Simplifying security policies is further challenged by the introduction of application-aware security, a key tenet of next-generation firewall technology. So, it is important to apply an application-awareness policy to individual user-IDs in one place, and to enforce it throughout the network and across network security functions.

Indeed, even though the granularity that arises from running distinct security policies according to each different authentication environment may seem a bonus, it can be burdensome to security management. But granularity need not be sacrificed and security management can be simplified by the use of obvious tactics such as Single Sign On (SSO), which conveniently retains context about the user’s location or device.

With this approach to policy enforcement at a unified entry point onto the wired or wireless network, all policies can be determined according to user ID, device type and location.

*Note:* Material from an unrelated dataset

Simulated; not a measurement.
{"formula": "SrCaYBiO6", "space_group": "P222", "property": "relaxed structure and formation energy", "method": {"name": "r²SCAN", "program": "dft", "known_error": "On oxides and halides in our tests, it missed measured formation enthalpies by 0.07 eV per atom and volumes by 1% on average. Its competing phases and elements may have used any of our builds. Put on one zero, their energies agreed within 0.13 meV per atom in nine of ten, but about one magnetic run in fifty ended in another state."}, "notes": ["The values with spin–orbit coupling rest on a further run, with no atom moved. All the others leave it out. In our tests on four compounds of Pb, formation energies lay 0.12 eV per atom below measured enthalpies on average without the coupling, and 0.03 below with it.", "The hull is built from a list of measured and predicted phases of these elements, in the same method. Most of those were relaxed by a learned potential and then loosely by DFT, which in a few left the potential's cell as it was.", "In our tests the cohesive energies of 22 transition metals missed by 0.4 eV per atom on average, and a compound carries its elements' errors in proportion.", "Without spin–orbit coupling, which lowers free atoms of Tl, Pb, Bi and Po, the cohesive energy is too high.", "A label such as Sr1 counts that element's sites, in the structure's order.", "The gap in r²SCAN is typically 20 to 30% too narrow, by our tests."], "caution": "Some of these results are doubtful; see the notes after them.", "values": {"formation_energy_eV_per_atom": -2.633, "energy_above_hull_meV_per_atom": 33, "cohesive_energy_eV_per_atom": 5.37, "band_gap_eV": 2.8, "gap_is_direct": true, "least_direct_gap_eV": 2.8, "density_g_per_cm3": 5.96, "volume_Å3_per_atom": 14.53, "magnetic_order": "none", "formation_energy_with_spin_orbit_eV_per_atom": -2.586, "band_gap_with_spin_orbit_eV": 2.83, "least_direct_gap_with_spin_orbit_eV": 2.83, "dimensions_of_bonding": 3, "is_polar": false, "nearest_neighbours_Å": {"Bi–O": 2.08, "Y–O": 2.21, "Ca–O": 2.33, "Sr–O": 2.49}, "neighbours": {"Sr1 and Sr4": "12 O at 2.81 to 3.07 Å [SrO₁₂ icosahedron]", "Sr2": "8 O (4 at 2.51 and 4 at 2.97 Å) [distorted SrO₈ cube]", "Sr3": "8 O (4 at 2.49 and 4 at 3.08 Å) [4 more O at 3.40 Å]", "Ca1 and Ca3": "8 O (4 at 2.33 to 2.34 and 4 at 3.16 to 3.20 Å) [more O from 3.41 Å]", "Ca2": "8 O (4 at 2.37 and 4 at 3.03 Å) [4 more O at 3.52 Å]", "Ca4": "8 O (4 at 2.39 and 4 at 2.90 Å) [distorted CaO₈ cube]", "Y": "6 O at 2.21 to 2.25 Å [YO₆ octahedron]", "Bi": "6 O (2 at 2.08 and 4 at 2.10 Å) [BiO₆ octahedron]", "O1": "1 Bi at 2.08 Å, 1 Y at 2.21 Å, 2 Sr at 2.49 and 3.07 Å and 1 Ca at 2.90 Å", "O2 and O4": "1 Bi at 2.08 to 2.10 Å, 1 Y at 2.21 to 2.24 Å, 2 Ca (1 at 2.34 to 2.39 and 1 at 3.03 to 3.20 Å) and 1 Sr at 2.81 to 3.00 Å", "O3 and O6": "1 Bi at 2.10 Å, 1 Y at 2.23 to 2.25 Å, 1 Ca at 2.33 to 2.37 Å and 2 Sr at 2.96 to 3.08 Å", "O5": "1 Bi at 2.10 Å, 1 Y at 2.23 Å, 2 Sr at 2.51 and 2.81 Å and 1 Ca at 3.16 Å"}, "shortest_distances_of_other_pairs_Å": {"Ca–Bi": 3.59, "Sr–Bi": 3.59, "Sr–Y": 3.6, "Ca–Y": 3.6}, "lowest_mixture_of_other_formulas": [{"formula": "Sr2YBiO6", "space_group": "P2_1/c", "share_of_atoms": 0.5, "formation_energy_eV_per_atom": -2.67, "structure_is_by_analogy": true}, {"formula": "Ca4Bi2O9", "space_group": "P2_1/c", "share_of_atoms": 0.375, "formation_energy_eV_per_atom": -2.258, "structure_is_by_analogy": true}, {"formula": "Y2O3", "space_group": "Ia-3", "share_of_atoms": 0.125, "formation_energy_eV_per_atom": -3.871, "structure_is_from": "the Materials Project"}], "energy_above_that_mixture_meV_per_atom": 33}, "structure": {"cell": {"a": 8.361, "b": 8.344, "c": 8.33}, "sites": [["Sr", "1a", 0, 0, 0], ["Sr", "1b", 0.5, 0, 0], ["Sr", "1d", 0, 0, 0.5], ["Sr", "1h", 0.5, 0.5, 0.5], ["Ca", "1c", 0, 0.5, 0], ["Ca", "1e", 0.5, 0.5, 0], ["Ca", "1f", 0.5, 0, 0.5], ["Ca", "1g", 0, 0.5, 0.5], ["Y", "4u", 0.2503, 0.2525, 0.7494], ["Bi", "4u", 0.2499, 0.2533, 0.2508], ["O", "4u", 0.0074, 0.2183, 0.2964], ["O", "4u", 0.2186, 0.4925, 0.3149], ["O", "4u", 0.3084, 0.2018, 0.4911], ["O", "4u", 0.1964, 0.301, 0.0087], ["O", "4u", 0.2726, 0.0088, 0.1971], ["O", "4u", 0.4915, 0.2961, 0.198]], "relaxed_in": "r²SCAN", "before_relaxation": {"source": "a calculated one from the Materials Project", "space_group": "P222", "cell": {"a": 8.466, "b": 8.476, "c": 8.478}, "sites": [["Sr", "1a", 0, 0, 0], ["Sr", "1b", 0.5, 0, 0], ["Sr", "1d", 0, 0, 0.5], ["Sr", "1h", 0.5, 0.5, 0.5], ["Ca", "1c", 0, 0.5, 0], ["Ca", "1e", 0.5, 0.5, 0], ["Ca", "1f", 0.5, 0, 0.5], ["Ca", "1g", 0, 0.5, 0.5], ["Y", "4u", 0.2497, 0.2523, 0.7499], ["Bi", "4u", 0.2497, 0.2526, 0.2502], ["O", "4u", 0.0068, 0.2152, 0.2001], ["O", "4u", 0.1941, 0.4932, 0.2959], ["O", "4u", 0.216, 0.2026, 0.4935], ["O", "4u", 0.2935, 0.3076, 0.0076], ["O", "4u", 0.2944, 0.0073, 0.2136], ["O", "4u", 0.4935, 0.2865, 0.2967]]}}, "notes_on_the_results": {"notes": ["DFT reaches this structure both by itself and after a learned potential has taken the relaxation's first steps. No distortion of lower symmetry was looked for, except any that an order of spins or orbitals brings, so the crystal may be unstable against one.", "The crystal's relaxation moved far from the starting structure.", "Through its 12 O, Sr1 shares faces with 4 Y and 4 Bi, edges with 4 Sr and 2 Ca, and corners with 12 Ca. Through their 8 O, Sr2 and Sr3 each share edges with 2 Sr, 4 Ca, 4 Y and 4 Bi, and corners with 4 Sr. Through its 12 O, Sr4 shares faces with 4 Y and 4 Bi, edges with 6 Ca, and corners with 8 Sr and 4 Ca. Through its 8 O, Ca1 shares edges with 2 Sr, 4 Ca, 4 Y and 4 Bi, and corners with 4 Sr. Through their 8 O, Ca2 and Ca4 each share edges with 4 Sr, 2 Ca, 4 Y and 4 Bi, and corners with 4 Sr. Through its 8 O, Ca3 shares edges with 6 Sr, 4 Y and 4 Bi, and corners with 4 Sr. Through its 6 O, Y shares faces with 2 Sr, edges with 2 Sr and 4 Ca, and corners with 6 Bi. Through its 6 O, Bi shares faces with 2 Sr, edges with 2 Sr and 4 Ca, and corners with 6 Y.", "The formation energy is relative to fcc Sr (ferromagnetic in r²SCAN, unlike the real metal; the moments lower that metal by about 8 meV per Sr atom), fcc Ca, hcp Y (ferromagnetic in r²SCAN, unlike the real metal; the moments lower that metal by about 40 meV per Y atom), rhombohedral Bi and O₂ molecules.", "Another structure of this formula, one from the Materials Project in space group P-1, lies 30 meV per atom below the crystal. That structure has a formation energy of −2.662 eV per atom and 14.3 Å³ per atom, and is listed with 20 atoms in its primitive cell. On its own mesh of k-points, that structure's gap is 2.8 eV in r²SCAN.", "No moments survive from a start with parallel spins.", "The band gap is direct, at Γ."]}, "run_times": {"relaxation_and_ground_state": ["The learned potential PET-MAD, first guess at the structure, which DFT may not use (40 atoms): 24 s on 4 vCPUs (AMD EPYC).", "r²SCAN single point, 3 runs (40 atoms): from 22 s (3×3×3 k-mesh, spin-polarised) to 36 s (96 k-points) on 16 vCPUs (Intel Xeon), summing to 94 s.", "r²SCAN single point (40 atoms, 3×3×3 k-mesh): 46 s on 4 vCPUs (Intel Xeon).", "r²SCAN relaxation, 2 runs (40 atoms, 3×3×3 k-mesh): 21 s (4 steps) and 45 s (12 steps) on 16 vCPUs (Intel Xeon).", "r²SCAN single point with band energies, 2 runs (40 atoms, 3×3×3 k-mesh): 34 s (bands at 4 k-points) and 2.1 min (bands at 42 k-points) on 16 vCPUs (Intel Xeon).", "r²SCAN+SOC single point with band energies (40 atoms, 3×3×3 k-mesh, bands at 10 k-points): 2.3 min on 16 vCPUs (Intel Xeon).", "Together these used 2.1 vCPU-hours."]}}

Runaway policy accumulation will invariably occur where artificial or technology dictated solutions to wired and wireless network access become entirely separated for management purposes. Where both coexist, wireless is typically the more dynamic environment, with similar levels of traffic as the wired infrastructure. For easier oversight as well as simplified monitoring and compliance, a unified wired and wireless policy will ensure simplicity, while still offering both visibility and control.

This can be achieved using security appliances such as Fortinet’s FortiGate range, which offers switching and access point management functionality as well as integrating other key security features including advanced firewall protection, VPN connectivity, endpoint and application control, web filtering, antimalware and data loss prevention.

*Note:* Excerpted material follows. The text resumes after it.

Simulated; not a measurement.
{"formula": "CoIn2Se4", "space_group": "I-42m", "property": "altermagnetism and spin splitting", "method": {"name": "r²SCAN+rVV10", "program": "dft", "known_error": "Its classing of a given order agreed with a second analysis for all 137 antiferromagnets in our tests, so it is as sure as the calculated order and structure."}, "notes": ["These values belong to the calculated collinear order, which may well not be the real one, and another order would have others.", "In the calculated order, spins are opposed in half of the Co–Co pairs at 5.77 Å and in half at 6.93 Å. The real crystal's pattern can be another.", "The remaining notes are on the crystal's structure and ground state.", "Without a U, the gap in r²SCAN+rVV10 of a compound with moments on an open d shell can be several times too narrow.", "r²SCAN+rVV10 can choose the wrong magnetic order, or give one to a crystal that really has none."], "structure": {"cell": {"a": 5.773, "c": 11.208}, "sites": [["Co", "2a", 0, 0, 0], ["In", "4d", 0, 0.5, 0.25], ["Se", "8i", 0.2429, 0.2429, 0.3937]], "relaxed_in": "r²SCAN+rVV10", "starting_structure": "a calculated one from the Open Quantum Materials Database"}, "values": {"is_altermagnet": false, "largest_spin_moment_within_a_sphere_μB": 2.36}, "ground_state": {"method": "r²SCAN+rVV10", "program": "dft", "energy_above_hull_meV_per_atom": 0, "magnetic_order": "antiferromagnetic"}, "notes_on_the_results": {"notes": ["It isn't an altermagnet, since a translation takes one spin's atoms to the other's, which makes the two spins' bands the same at every k-point. None of the orders that were searched is one."]}}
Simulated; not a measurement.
{"formula": "W2CrAl", "space_group": "Immm", "property": "optical response and colour of a metal", "method": {"name": "r²SCAN", "program": "dft", "known_error": "In our tests on 21 metals, its reflectance near 633 nm missed the measured one by 4 percentage points in the median, but by 19 to 28 in copper, TiN and AuAl₂, and in an earlier test by 38 in VN."}, "notes": ["The spectrum is that of independent particles, without local fields or spin–orbit coupling. The free electrons' damping isn't calculated, but taken as 0.1 eV. The transitions between bands are smeared by 0.1 eV, and their lifetimes, which would smooth peaks and dips, are left out.", "A reflectance is a flat surface's at normal incidence, and the colour is that of its mirror reflection in daylight. They and ε are means over polarisations. The film is free-standing and has that mean ε, and the sunlight is AM1.5G. The sphere is far smaller than the wavelength, and a value for a range is a mean over photon energy.", "These are the figures of the magnetic order that is given, and can change much with that order. The plasma energy and colour can be far off if the moments are false.", "The lowest plasmon is taken as the first energy at which ε₁ rises through zero with an ε₂ under 2, or under 5 if that zero is sharp. The strongest peak of energy loss can lie far higher. Over 8 eV ε₁ often grazes zero, so the plasmon can be many eV wide, and another zero could have counted. Its energy hasn't been tested against measurement.", "The remaining notes are on the crystal's structure and ground state.", "r²SCAN puts the magnetic metals Cr, Fe and Co too low in energy beside many of their compounds, so one that has been made can seem unstable, most of all where that element is among its competing phases.", "r²SCAN can give a metal moments that are too large, or that the real one lacks, and can choose the wrong order."], "values": {"unscreened_plasma_energy_of_free_electrons_eV": 2.54, "least_unscreened_plasma_energy_over_polarisations_eV": 2.05, "polarisation_of_plasmon_and_onset": "along a", "lowest_plasmon_eV": 22.58, "interband_onset_eV": null, "reflectance_percent": {"450 nm": 56, "550 nm": 56, "633 nm": 56, "650 nm": 56}, "permittivity_at_633_nm": {"ε1": 15, "ε2": 31}, "interband_ε2": {"0.5 eV": 36, "0.75 eV": 31, "1 eV": 29, "1.25 eV": 30, "1.5 eV": 31, "2 eV": 31, "3 eV": 26, "5 eV": 14}, "colour_CIELAB": {"L*": 80, "a*": 0, "b*": 0, "C*": 0}, "sunlight_absorbed_by_an_opaque_piece_percent": 44, "daylight_through_a_10_nm_film_percent": 14, "width_of_hyperbolic_range_eV": 0.0, "absorption_of_a_small_sphere_in_water_um2_per_um3": {"400 to 700 nm": 8.0, "700 to 1350 nm": 2.9}, "mean_interband_ε2_from_800_to_2500_nm": 31}, "structure": {"cell": {"a": 3.144, "b": 4.322, "c": 8.655}, "sites": [["W", "4i", 0, 0, 0.2412], ["Cr", "2b", 0, 0.5, 0.5], ["Al", "2d", 0.5, 0, 0.5]], "relaxed_in": "r²SCAN", "starting_structure": "a calculated one from the Alexandria database"}, "ground_state": {"method": "r²SCAN", "program": "dft", "energy_above_hull_meV_per_atom": 104, "magnetic_order": "antiferromagnetic"}, "notes_on_the_results": {"notes": ["The free electrons' plasma energy is 2.54 eV (3.0 along a, 2.5 along b and 2.0 along c). The plasmon is given for light polarised along a, where the crystal conducts best. That polarisation's ε₁ first rises through zero at 0.59 eV, but with an ε₂ of 53 that is too damped to count as a plasmon. The lowest zero that is sharp, or has little loss, is the plasmon at 22.58 eV.", "For light polarised along a, the ε₂ of the transitions between bands is already over 1 at 0.3 eV, the lowest energy that is looked at, so no onset is given. A clear window, in which it stays under 1 just above the plasmon, is looked for only where the plasmon lies under 5 eV.", "At 633 nm, depending on the polarisation, it reflects 60% along a, 55% along b and 54% along c, a contrast of 6 points.", "The absorption of a small sphere of it in water has no strong, clear peak between 0.5 and 5 eV, but rises to 38 μm² per μm³ by 5 eV. The sphere's plasmon needs ε₁ near −3.5 and a small ε₂.", "From 3.49 eV to 4.21 eV, ε₁ is negative for one polarisation and positive for another, and that is the widest of several such stretches. But to count as hyperbolic it has to be larger in size than ε₂ in both, and no such range is 0.05 eV wide. Within that stretch it comes nearest at 3.68 eV, where ε is −0.79 + 19i along a, 2.5 + 20i along b and −2.6 + 20i along c."]}, "run_times": {"this_property": ["r²SCAN single point with independent-particle optics (8 atoms, 704 k-points, 352-point k-mesh for the optics, 113 bands, k·p interpolation between the k-points, spin-polarised): 82 s on 16 vCPUs (Intel Xeon)."]}}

Ultimately, organisations need to make smart, simple policies and reduce the decision making process. Of course they still have a policy set to be concerned about – but that one is much easier to handle. Don’t press on with a flawed strategy and an increasingly disparate security infrastructure loosely controlled by a myriad of policies – many of which may contradict each other. Untangle the solution and simplify it. Don’t let your policy accumulation and complexity creep become a part of the problem. Tame your tiger!

Fortinet has a white paper resource for security administrators to easily and seamlessly implement ID-based ‘smart policies’ across their wired and wireless network infrastructures. Entitled "Making Smart Policies with FortiOS 5", the white paper shows how organisations can unify access and security policies, apply an integrated, ID based authentication and authorisation model, and benefit from simplified visibility of detailed real-time data.

To conclude, always keep in mind that making the simple complicated is commonplace; but making the complicated simple is ingenuity.